Pete Hegseth boasted that there “will be no quarter given.” What does that mean? It means prisoners of war will be killed. It means the injured will be killed or left to die. Hegseth is a creep, but his fustian outbursts provide clarity on the sadistic objectives of the war. “We have only just begun to hunt,” Hegseth crowed. “We are punching them while they’re down, which is exactly how it should be.” Close the door, put out the light! Hegseth dismisses war crimes as an artifact of woke lawyers and seems eager to have the troops under his command commit every one on the books. No wonder he wanted to court-martial Sen. Mark Kelly for appearing in that video advising US troops to disobey illegal orders.
Trump has never spent much, if any, time considering the consequences of his decisions in business, sex or politics. In fact, he brags about going on his gut. But making a bad bet on a steak company, mail-in university (diploma mill), porn star or casino is one thing. Wrecking the global economy by dismissing the likelihood that Iran would close the Strait of Hormuz if attacked reflects a kind of hubristic madness that makes Hitler’s decision to invade Russia seem sound by comparison. But Trump learned in business that the costlier his mistakes, the more likely he was to get bailed out. He’s rarely paid a personal price for any of his blunders. Now he’s in the position of begging countries and leaders that he has ritually humiliated and deprecated as part of his tiresome political schtick to come to his rescue and help calm the chaos his impulsive and criminal war has set in motion. He may well find he’s bombed himself into a crater this time so deep there’s no clear path out, no easy fix, no insurance policy to shield him against the political and economic shockwaves he has unleashed.

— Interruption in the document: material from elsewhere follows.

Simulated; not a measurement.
{"series": "O2* → 2 O*, on the clean faces of conductors", "what_changes": "the face", "about": "These values are gathered from the members' own records, and the series may have further members that aren't given here. A pair of members is compared in the methods that have both. The methods disagree on it if two put it in opposite orders, each by more than any stated margin, and it's otherwise too close to tell if one is within that margin. Signs are counted likewise. A percentage is null where the mean size is within the margin. Agreement between methods doesn't show that they're right.", "quantities": [{"quantity": "the reaction's energy, in eV", "methods_and_checks": ["Plane-wave PAW DFT. rev-vdW-DF2 made the structures and vibrations, from starts that learned potentials proposed, and r²SCAN+rVV10, optB88-vdW and RPBE are single points on those structures. optB88-vdW is close kin to rev-vdW-DF2, so their agreement shows little, and RPBE has no dispersion, so it binds large fragments too weakly. A star marks what is adsorbed. Each fragment is alone in its cell on a clean face, where a film that grows is crowded and rough. Energies are electronic, with no zero-point energy unless they say so. Against 9 binding energies of H, O and small molecules on Ru, Rh and Ir, derived from measurements, the mean absolute error was 0.33 eV (29% of the mean size) in rev-vdW-DF2, 0.49 (43%) in r²SCAN+rVV10, 0.33 (29%) in optB88-vdW and 0.29 (25%) in RPBE. In rev-vdW-DF2, all of them were too strong. RPBE's error is mostly that of NH₃ and two alkanes, which it binds too weakly or not at all. In rev-vdW-DF2, 7 differences between them of over 0.2 eV (0.61 on average) were 25% off, and 100% had the right sign. So rev-vdW-DF2 missed our pass mark (0.2 eV and 25%, with differences under 50% off and 85% right in sign). Trends between faces are barely tested. No measured case had a halogen, a precursor or a large ligand, or was on Mo or a compound."], "members": [{"member": "Al₃Sc(111)", "rev-vdW-DF2": -5.55, "r²SCAN+rVV10": -5.88, "optB88-vdW": -5.66, "RPBE": -5.34}, {"member": "C54-TiSi₂(111)", "rev-vdW-DF2": -4.59, "r²SCAN+rVV10": -4.87, "optB88-vdW": -4.65, "RPBE": -4.4}, {"member": "Co(0001)", "note": "O2* changes the cell's moment by -0.5 μB in rev-vdW-DF2, but by +1.5 in r²SCAN+rVV10, so their magnetic states may differ.", "rev-vdW-DF2": -4.69, "r²SCAN+rVV10": -4.82, "optB88-vdW": -4.71, "RPBE": -4.36}, {"member": "CoAl(110)", "rev-vdW-DF2": -4.15, "r²SCAN+rVV10": -4.48, "optB88-vdW": -4.29, "RPBE": -3.93}, {"member": "CoSi(100)", "rev-vdW-DF2": -3.42, "r²SCAN+rVV10": -3.6, "optB88-vdW": -3.52, "RPBE": -3.13}, {"member": "CoSi₂(110)", "rev-vdW-DF2": -4.4, "r²SCAN+rVV10": -4.61, "optB88-vdW": -4.48, "RPBE": -4.27}, {"member": "CsCl-type RuSi(110)", "rev-vdW-DF2": -3.71, "r²SCAN+rVV10": -4.03, "optB88-vdW": -3.77, "RPBE": -3.43}, {"member": "Cu(111)", "rev-vdW-DF2": -2.51, "r²SCAN+rVV10": -2.81, "optB88-vdW": -2.51, "RPBE": -2.35}, {"member": "Ir(111)", "rev-vdW-DF2": -2.37, "r²SCAN+rVV10": -2.57, "optB88-vdW": -2.37, "RPBE": -2.16}, {"member": "Ir(211)", "rev-vdW-DF2": -2.69, "r²SCAN+rVV10": -2.9, "optB88-vdW": -2.71, "RPBE": -2.59}, {"member": "IrAl(110)", "rev-vdW-DF2": -4.3, "r²SCAN+rVV10": -4.5, "optB88-vdW": -4.44, "RPBE": -4.04}, {"member": "IrSi(011)", "rev-vdW-DF2": -2.28, "r²SCAN+rVV10": -2.51, "optB88-vdW": -2.27, "RPBE": -2.13}, {"member": "MnP-type RhSi(011)", "rev-vdW-DF2": -2.35, "r²SCAN+rVV10": -2.54, "optB88-vdW": -2.36, "RPBE": -2.2}, {"member": "Mo₃Si(110)", "rev-vdW-DF2": -3.67, "r²SCAN+rVV10": -3.83, "optB88-vdW": -3.71, "RPBE": -3.4}, {"member": "Mo₅Si₃(110)", "rev-vdW-DF2": -4.43, "r²SCAN+rVV10": -4.65, "optB88-vdW": -4.46, "RPBE": -4.03}, {"member": "NbSi₂(10-12)", "note": "O* moves an atom of the slab by 0.78 Å, so it doesn't simply lie on the face as that was cut.", "rev-vdW-DF2": -5.13, "r²SCAN+rVV10": -5.27, "optB88-vdW": -5.29, "RPBE": -4.72}, {"member": "Ni(111)", "rev-vdW-DF2": -3.28, "r²SCAN+rVV10": -3.46, "optB88-vdW": -3.27, "RPBE": -3.09}, {"member": "NiSi(010)", "rev-vdW-DF2": -4.03, "r²SCAN+rVV10": -4.23, "optB88-vdW": -4.12, "RPBE": -3.93}, {"member": "NiSi(111)", "rev-vdW-DF2": -4.27, "r²SCAN+rVV10": -4.63, "optB88-vdW": -4.3, "RPBE": -4.02}, {"member": "Pt(111)", "rev-vdW-DF2": -1.83, "r²SCAN+rVV10": -2.08, "optB88-vdW": -1.83, "RPBE": -1.62}, {"member": "Rh(111)", "rev-vdW-DF2": -2.72, "r²SCAN+rVV10": -2.93, "optB88-vdW": -2.72, "RPBE": -2.58}, {"member": "Rh(211)", "rev-vdW-DF2": -2.45, "r²SCAN+rVV10": -2.6, "optB88-vdW": -2.46, "RPBE": -2.34}, {"member": "RhAl(110)", "rev-vdW-DF2": -4.45, "r²SCAN+rVV10": -4.81, "optB88-vdW": -4.57, "RPBE": -4.28}, {"member": "Ru(0001)", "rev-vdW-DF2": -5.12, "r²SCAN+rVV10": -5.59, "optB88-vdW": -5.11, "RPBE": -4.73}, {"member": "Ru(10-11)", "rev-vdW-DF2": -3.86, "r²SCAN+rVV10": -4.11, "optB88-vdW": -3.81, "RPBE": -3.61}, {"member": "Ru(10-15)", "rev-vdW-DF2": -3.57, "r²SCAN+rVV10": -3.83, "optB88-vdW": -3.57, "RPBE": -3.41}, {"member": "RuAl(100)", "rev-vdW-DF2": -3.64, "r²SCAN+rVV10": -3.68, "optB88-vdW": -3.77, "RPBE": -3.48}, {"member": "ScSi(010)", "note": "O2* had the program's warning on its electronic state: density in vacuum. O* had the program's warning on its electronic state: density in vacuum.", "rev-vdW-DF2": -3.97, "r²SCAN+rVV10": -4.09, "optB88-vdW": -4.1, "RPBE": -3.91}, {"member": "TiN(100)", "rev-vdW-DF2": -3.04, "r²SCAN+rVV10": -3.39, "optB88-vdW": -3.22, "RPBE": -3.46}, {"member": "Ti₅Si₃(0001)", "note": "O2* has no spin in r²SCAN+rVV10, which would make the slab a stronger magnet. Its energy includes rev-vdW-DF2's change with spin less the clean slab's, of -0.01 eV. O2* changes the cell's moment by -0.6 μB in rev-vdW-DF2, but by -2.7 in RPBE, so their magnetic states may differ. O2* had the program's warning on its electronic state: unconfirmed state. O* has no spin in r²SCAN+rVV10, which would make the slab a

The blowback from this war will be intense and is likely to last for decades, assuming the planet has that many years left. The war has already spread across the Middle East to Lebanon, Turkey, Iraq, Dubai, Kuwait, Bahrain, Oman and Yemen. The oil shock from the closure of the Strait of Hormuz has jolted an already wobbly global economy. Soon, refugees will be pouring out of Iran and Lebanon. In choosing to go to war aligned only with Israel, the US will inherit its pariah status across the Muslim world and beyond. Trump doesn’t seem capable of learning lessons, but he may soon find out that it’s easier to impulsively choose to start a war of aggression than to decide when and on what terms the war ends.